The ability to rapidly rebuild is even more hindered when you consider the state of the Iranian economy.  Even if a leader was available with the necessary talent, experience, and gravitas to do so more quickly than in perhaps all of human history, they would also need an extraordinary amount of money – some estimates put it at over a trillion dollars – and limited means to get it.  Since the start of the war, inflation has soared 85% overall, up to 130% on some basic necessities like food. Somewhere between one and two million people have lost their jobs, pushing millions into poverty, and even those that are working are earning as little as $95 per month.  While they have only reported a slight decline in Gross Domestic Product, Gross Fixed Capital Formation, which combines productive capacity with economic growth contracted at close to 12% while imports were down 16.6% and exports 5%.  Mahdi Ghodsi, a senior economist at the Vienna Institute for International Economic Studies, told Al Jazeera that he believes these trends are reversible – if the conflict actually ends soon, which seems less likely by the day.  “In that case, some temporary layoffs in services, retail, transport, construction and small businesses could be reversed relatively quickly, because these activities are highly sensitive to uncertainty and disruptions rather than necessarily destroyed productive capacity,” he said before the latest round of US attacks.  Still, some things will necessarily take much longer, for what I would suggest are obvious reasons.  “Where factories have lost machinery, inventories, imported inputs, workers, working capital, or access to energy, reopening is not simply a matter of returning to normal,” he said, adding that in some cases, “full recovery may take years and require large investments, including foreign financing” to use Al Jazeera’s phrasing.
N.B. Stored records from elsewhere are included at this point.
Ti4MoC5 (space group No. 194) by DFT (r2SCAN) → crystal density 5.71 g/cm³, energy relative to competing phases 0 meV/atom, E_coh 7.09 eV/atom, electronic DOS g(EF) 0.09 per eV per atom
Simulation summary

Compound & Symmetry & Case & expt. & Method & Remark & Calculated band gap [eV] \\
\hline
Cu$_{2}$ZnIn$_{2}$Se$_{5}$ & Cm & constrained to the Cu$_{2}$CdIn$_{2}$Se$_{5}$ lattice & - & r2SCAN & - & 0.00 \\
Zn$_{7}$S$_{2}$Te$_{5}$ & R3m & - & - & HSE06 & - & 1.31 \\
KZn₂Cd₂As₃ & R3̄m, No. 166 & - & - & HSE06 & - & 0.00 \\
RbLiBr$_{2}$ & P4/nmm & - & - & WC & - & 3.88 \\
InGaNSb & Pm & constrained to the InGaNAs lattice & - & TM & - & 0.00 \\
AgSn$_{2}$ & P6$_{3}$/mmc & constrained to the AgIn$_{2}$ lattice & - & HSEsol & - & 0.00 \\
TeO2 & P42/mbc & - & TeO2 (P41212): band gap 3.58 eV (powder, 295 K, diffuse reflectance) & HSE06+D3(BJ) & - & 4.77 \\
LiCa$_{2}$AsO & P4/mmm & - & - & TASK & - & 1.47 \\
CoPt$_{4}$Ni & P4/mmm & uniaxial strain ∥ [100]: +0.75% & - & r2SCAN & - & 0.00 \\
K4InI3Br2 & C2/m & +3% uniaxial strain along [010] & - & HLE16 & - & 3.90 \\
RhRuAl$_{2}$ & Fm$\bar{3}$m & - & - & r2SCAN & - & 0.00 \\
Fe$_{2}$Ga$_{2}$S$_{5}$ & P$\bar{3}$m1 & - & - & rVV10 & not the ground state & 0.00 \\
Sc2GaN3 & Immm & +2.4% biaxial strain in the (001) plane & - & B3LYP & - & 2.38 \\
ZrNbB4 & Pmmm & 1 + 1 superlattice & - & HISS+SOC & - & 0.00 \\
Rb4SSe & P4/mmm & - & - & HSE03+SOC & - & 2.50 \\
MgMn$_{5}$SSe$_{5}$ & Cm & - & - & HSE06 & not the ground state & 1.18 \\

Computed values

Crystal & Symmetry & Theory & Remark & Highest zone-center phonon [cm-1] \\
\hline
Zr4SnC2Sb & P-6m2 & PET-OMat-S (machine-learned potential) & without LO-TO splitting & 542 \\
Fr2HgF2Cl2 & I4/mmm & PBEsol & without LO-TO splitting & 257 \\
orthorhombic V3Ru5 & Pbam & MACE-MPA-0 (machine-learned potential) & without LO-TO splitting & 255 \\
tetragonal Ti5Ru4Cu & P4/m & PET-MAD-S 1.6 (machine-learned potential) & without LO-TO splitting & 294 \\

Calculated properties

InMnO3 [P63/mmc], spins alternating (0001) planes / HSE03 / computed energy band gap 0.00 eV
2H-SiC, at 12 GPa, starting from the wurtzite structure / DFT (PBEsol) / computed energy band gap 2.03 eV; vs experimental value: SiC (2H, P63mc) at ambient pressure: band gap 3.2 eV
CuSbS2O8 [Pm], -0.8% biaxial strain in the (001) plane / DFT (PBEsol) / a 4.718 angstrom / length of lattice vector b 6.596 angstrom / unit-cell edge length c 4.957 angstrom / theoretical density 4.107 g/cm³ / mean distance to the closest neighbouring atom 1.578 angstrom / minimum first-shell distance around Cu 1.962 angstrom
L12 Pt3Fe [Pm-3m] / LAK (remark: not the ground state) / magnetic moment per atom 1.27 μB/atom; vs experimental value: Pt3Fe (disordered fcc, Fm-3m): saturation moment per atom 1 μB (disordered by cold working, low temperature)
FeCo3PdNi3 [P-4m2] / DFT-LDA (remark: doubtful: it includes the strain energy of another functional's geometry) / E_form 0.04 eV per atom
ZrGe2SiO8 [Cmm2] / AM05 / computed energy band gap 2.53 eV
ordered Hf0.25Zr0.75O2 [Amm2], under biaxial strain of -3% in the (001) plane, other dimensions fixed / PET-MAD-S 1.6+D3(BJ) (machine-learned potential) / strain energy 40.30 meV/atom / average in-plane normal stress (+ tensile, − compressive) -20.63 GPa
Pt2TiCu9 [P4/mmm] / optB86b-vdW (remark: doubtful: it includes the strain energy of another functional's geometry) / E_form -0.08 eV per atom
Pb2HfTiO6 [R3m] / DFT (PBEsol) (remark: doubtful: it includes the strain energy of another functional's geometry) / energy relative to the Pmm2 phase 1.21 meV/atom
CaIrS2O [Cmcm], at p = 5 GPa / LAK / computed energy band gap 0.00 eV
Ti3VSi3Ge [Pm] / DFT (PBEsol) / density of states within about 0.2 eV of the Fermi energy 0.635 states/eV per atom
Mg2ZnO3 [P-3m1], uniaxial [0001] strain of -3.6%, laterally clamped / RPBE+D4 / static k value 12.9
marcasite-type FeSe2, uniaxial [001] strain of +3%, laterally clamped / mBJ (remark: doubtful) / computed smallest direct gap 1.451 eV
KAgO [I4/mmm] / DFT-LDA / computed energy band gap 1.57 eV
galaxite (MnAl2O4) / rigid-ion Morse (force field) / cell volume per atom 9.8 Å³/atom
CsBiF6 [R-3], (0001) in-plane biaxial strain of +1% / HSE06@PBE / computed energy band gap 5.07 eV
Hg7SSe6 [Imm2] / MACE-MPA-0 (machine-learned potential) / cell volume per atom 30.5 Å³/atom
K2TaNbO6 [Fm-3m] / DFT (PBE) / computed energy band gap 1.82 eV; vs experimental value: KTa0.5Nb0.5O3 (alloy): band gap 3.6 eV
InAuPdBi [F-43m], cell parameters taken from InAuPdSn / r2SCAN meta-GGA / mean distance to the closest neighbouring atom 2.965 angstrom / average Bi-site bond length (8 nearest neighbors) 2.965 angstrom
NbRu [P4/mmm], +1% uniaxial strain along [110] / DFT (PBEsol) / softest optical mode frequency at q = 0 (negative if unstable) 138.5 cm⁻¹
ordered W0.75Mo0.25Te2 [P-6m2], (0001) in-plane biaxial strain of +3% / DFT-LDA / electron effective mass m* 0.73 m_0
CdHgZn2S4 [P3m1] / DFT (PBE) / ΘD (elastic) 243.9 K
NbMoCo6 [P-6m2], -0.75% uniaxial strain along [0001] / DFT (PBE) (remark: doubtful) / spin polarization near EF 0.86 %
InGa2NAs2 [P3m1] / DFT-LDA / theoretical density 5.842 g/cm³ / mean distance to the closest neighbouring atom 2.236 angstrom / a 3.787 angstrom / unit-cell edge length c 9.569 angstrom / average N-site bond length (4 nearest neighbors) 2.158 angstrom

Rather than choosing to acknowledge these obvious facts and the underlying reality that Iran is neither the same nor stronger than before the war, President Trump’s critics continue to insist that the country is the equivalent of an alien organism straight out of a science fiction film, not subject to any of the normal limitations of government, economics, or military might.  Somehow, we’re supposed to simultaneously believe that the vacuum left by a leader who’d ruled for four decades, doesn’t matter.  Whoever is in charge, whether or not he’s even been seen, is now imbued with near magical powers to rebuild their military without the money or the underlying economy to do so and to do so faster than ever before.  Further, they will do more than rebuild.  They’ll build back better, here I am referring to President Joe Biden’s failed policies intentionally, so good they can do the sorts of things they’ve threatened for years, but lacked the necessary ability.  Destroy all the oil infrastructure in the Middle East, as they have claimed?  Easy!  Control the Strait and charge tolls?  No problem!  Eject the United States from the entire region while destroying all of our military assets?  Piece of cake!  They’ll fund it with the pot of gold at the end of the rainbow and summon the necessary resources into existence by force of will alone.  Perhaps needless to say, that’s not how any of this works in the real world and something tells me the detractors know it, but the need to embarrass President Trump at all costs and predict failure around every corner has overwhelmed their reason.  In reality, Iran is greatly weakened, reduced to harassing rather than attacking and with a corridor open in the Strait at this point, has been effectively put in a box, where they can be ground down even further if they continue to refuse to comply with the terms of the deal.